Image public domain “The greatest project envisioned by Austin Corbin was the plan to turn Fort Pond Bay at Montauk into a transoceanic port. Corbin was well aware that the prosperity that he brought to the Long Island Railroad would not last unless he could improve freight as well as passenger revenues,” writes Ron Ziel in Steel Rails to the Sunrise: A comprehensive history of the LIRR.
Corbin plays a major part in our story of the Rockaway branch. The raison d’être of the LIRR had been to bypass New York City in the route to New England. How different Long Island’s economy and culture might have been if Corbin’s dreams had been realized.
Unfortunately, these goals were never achieved. Corbin unexpectedly died on the eve of a critical Congressional vote that would have permitted dredging to create a port at Montauk. However, his successors had neither his skill nor his persistence so his dream died.
Before he died, it was owing to Corbin that the NYWR was later leased to the LIRR and finally merged into the LIRR in the early 20th century, according to The Early History of the Long Island Railroad by Mildred H. Smith. But the line would go on to have some great years. And it could again, rail advocates today insist.
“The Rockaway Beach branch,” says civil engineer George Haikalis in an interview, “ultimately became the best, most popular branch of the LIRR. It was electrified before any other branch”, he says. Haikalis is part of the Regional Rail Working Group that wants to reactivate the line.
The group recently ran an opinion piece in the New York Daily News calling for the restoration of the line.
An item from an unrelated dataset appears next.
According to harmonic transition-state theory on rev-vdW-DF2, SiO* → O* + Si* on Mo(321) (remark: this method missed its lab check on barriers; the barrier may be too low, as DFT didn't follow the whole path) has a base-10 logarithm of the forward reaction rate constant in s⁻¹ at 200 °C of 8.7, a base-10 logarithm of the forward reaction rate constant in s⁻¹ at 300 °C of 9.5, a base-10 logarithm of the forward reaction rate constant in s⁻¹ at 400 °C of 10.0, a log10 of the reverse reaction rate per site in s⁻¹ at unit coverages and 300 °C of 5.5 and a log10 of the reaction probability per incident gas molecule at 300 °C of 0.0.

That is a call that has already triggered considerable opposition from some elected officials in Southern Queens. They complain that reviving the line would ruin home values. Others say it would greatly improve Queens’ transportation network. Nevertheless, the Rockaway branch, in its glory days, was quite a line.
Actually, “the line was electrified in 1905, five years before Penn Station opened,” according to veteran hockey writer Stan Fischler’s Long Island Railroad. Fischler, who actually rode the line down to the Rockaways as a child, wrote that the line became “one of the most popular runs on the railroad”.
But, like other independent lines such as the South Side Railroad and the New York Manhattan Beach Railroad, the NYWRR was swallowed by the Long Island Railroad.
The LIRR, at the end of the 19th century, was buying or leasing dozens of lines on Long Island. It would eventually consolidate them into one system, although several of the lines, or parts of the lines were discontinued. For instance, in the early part of the 20th century, a College Point branch was ended that today could have served LaGuardia Airport. But these kinds of decisions in the 20th century were made by corporate leaders who usually didn’t come from Long Island.
At the turn of the 20th century, the LIRR opted to give up its independence. It was sold to the Pennsylvania Railroad for some $6 million, according to Ziel. The mighty Pennsylvania Railroad, once the greatest railroad in the nation, provided a tunnel connection to Manhattan that opened in 1910.
That was a signal improvement in the ride to the city. Before the tunnel connection, riders would get off at Long Island City and take ferries to Manhattan.
Long Island City was actually once a city. It was an independent, but often corrupt, municipality that became part of New York City in 1898 as part of a consolidation plan that swallowed independent municipalities. These included the town of Flushing, which voted against consolidation, and the village of Richmond Hill, which includes Kew Gardens. Richmond Hill had been a well-run village in the 1890s with a better credit rating than the United States government.